My work is strongly political and inspired by the invention of Japanese tentacle pornography.
It all began when I typed in 'tentacle' to Google Images. 90% of the images that showed up consisted of violent tentacle porn. Tentacle porn has been around for centuries, but only became hugely popular in 1980, when a Japanese animator named Maeda wanted to make an erotic anime called Urotsuki. However, at the time, Japanese law forbade anatomically explicit pornographic drawings. Illustrators were always looking for ways to get around the law, so, instead of depicting an erect penis, Maeda depicted brutal tentacles.

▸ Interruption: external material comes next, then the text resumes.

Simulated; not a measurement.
{"formula": "Y2Cu3Ga6", "space_group": "P-62m", "property": "orbital make-up of the electronic states", "method": {"name": "r²SCAN, with Löwdin's projections of the states", "program": "our DFT code", "known_error": "In our tests on 61 crystals, our DFT code and VASP agreed within 0.05 eV on a centre and 1 point on a share nine times in ten, but another choice of orbitals often changes a share by 10 to 60% of itself, and typically moves a centre by 0.1 eV, or by 0.3 for an early metal's d and 0.7 for a metal's p."}, "notes": ["Our DFT code projects the states on free atoms' orbitals, made orthogonal by Löwdin's method, and our own script averages over energy, so counts and shares are approximate.", "A shell's centre is the mean energy of the middle 80% of its filled states, over all its element's atoms, and its marks are the means around their 10% and 90% points. Its count includes its share of the bonds, so a formally empty shell has one too.", "Energies are from the Fermi level, and states are counted down to −12 eV, or −17 for Y 4d, Ga 4s and Ga 4p. A shell may have gaps between its marks, so its centre is a mean and needn't be a level. Weight in a distant band can pull a mark far out, and the centre too.", "Densities of states are of both spins, and are converged to about 5%, except beside narrow peaks and in dips. Those at the Fermi level are averaged over about 0.1 eV, so beside a steep edge they take in its tail.", "The rest of the states lies in shells that aren't named, such as most elements' outer s, or in no orbital, as between the atoms. Most metals' empty p shells aren't projected on, so their neighbours' counts and shares take in part of that weight.", "The d shell of Y is wide enough to take in part of the neighbours' states, so its weight in the filled states and at the Fermi level can be too high."], "values": {"filled_shells": {"Y 4d": {"electrons_per_atom": 2.1, "centre_eV": -2.43, "lower_mark_eV": -6.6, "upper_mark_eV": -0.3}, "Cu 3d": {"electrons_per_atom": 9.7, "centre_eV": -3.62, "lower_mark_eV": -4.3, "upper_mark_eV": -2.7}, "Ga 4s": {"electrons_per_atom": 1.1, "centre_eV": -6.52, "lower_mark_eV": -10.0, "upper_mark_eV": -2.1}, "Ga 4p": {"electrons_per_atom": 2.3, "centre_eV": -3.28, "lower_mark_eV": -7.9, "upper_mark_eV": -0.6}}, "states_at_the_fermi_level_per_eV_per_atom": 0.5, "mean_states_per_eV_per_atom_in_ranges_from_the_fermi_level": {"−1.5 to 0 eV": 0.44, "−0.3 to 0 eV": 0.45, "0 to 0.3 eV": 0.48, "0 to 1.5 eV": 0.25}, "shares_at_the_fermi_level_percent": {"Ga 4p": 46, "Y 4d": 37, "Cu 3d": 6, "Ga 4s": 5, "the rest": 6}, "states_at_the_fermi_level_per_eV_per_atom_of_its_element": {"Y 4d": 1.02, "Cu 3d": 0.11, "Ga 4s": 0.047, "Ga 4p": 0.42}}, "structure": {"cell": {"a": 7.434, "c": 4.033}, "sites": [["Y", "2c", "1/3", "2/3", 0], ["Cu", "3g", 0.3649, 0, 0.5], ["Ga", "3f", 0.1967, 0, 0], ["Ga", "3g", 0.6872, 0, 0.5]], "relaxed_in": "r²SCAN", "starting_structure": "a calculated one from the Alexandria database"}, "ground_state": {"method": "r²SCAN", "program": "our DFT code", "energy_above_hull_meV_per_atom": 57, "magnetic_order": "none"}, "notes_on_the_results": {"notes": ["Within 1.5 eV of the Fermi level the density of states, per eV and atom and averaged over about 0.1 eV, is highest (0.54) at −1.35 eV. Within 1.5 eV of the Fermi level it is lowest (0.11) at +1.30 eV."]}, "run_times": {"this_property": ["Our DFT code, r²SCAN single point with density of states (11 atoms, 324 k-points, 1,600-point k-mesh for the density of states): 32 s on 16 vCPUs (AMD EPYC)."]}}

Moreover, it was illegal to show couples taking part in sex where the man penetrates the woman with his penis for mutual pleasure, but it was perfectly legal to show tentacle rape. This contradiction of censorship fascinated me. The restrictions on the latter substantially caused the former: the return of the repressed as huge, aggressive tentacles...and this is what I found to be most fascinating.
The tentacles in my work symbolise sexual repression. I am very worried about contemporary sexuality, with women still derogated for acting sexual and mainstream pornography becoming more and more brutal. I pay a lot of attention to the media, which further influences my work. I use casts of my own body parts to express how this state of deformed sexuality is affecting me. Originally, for my pieces I used white earthenware clay, but now I am using very thin porcelain to achieve translucency, shadow and finer detail. The tentacles are hand built with each sucker individually placed onto the piece. I aim to create work that is both beautiful and rather disturbing and am fascinated by the conflicting reactions my work evokes; some shudder, some think it is beautiful. I also aim to provoke discussion and debate with my work on urgent issues that I find are often overlooked.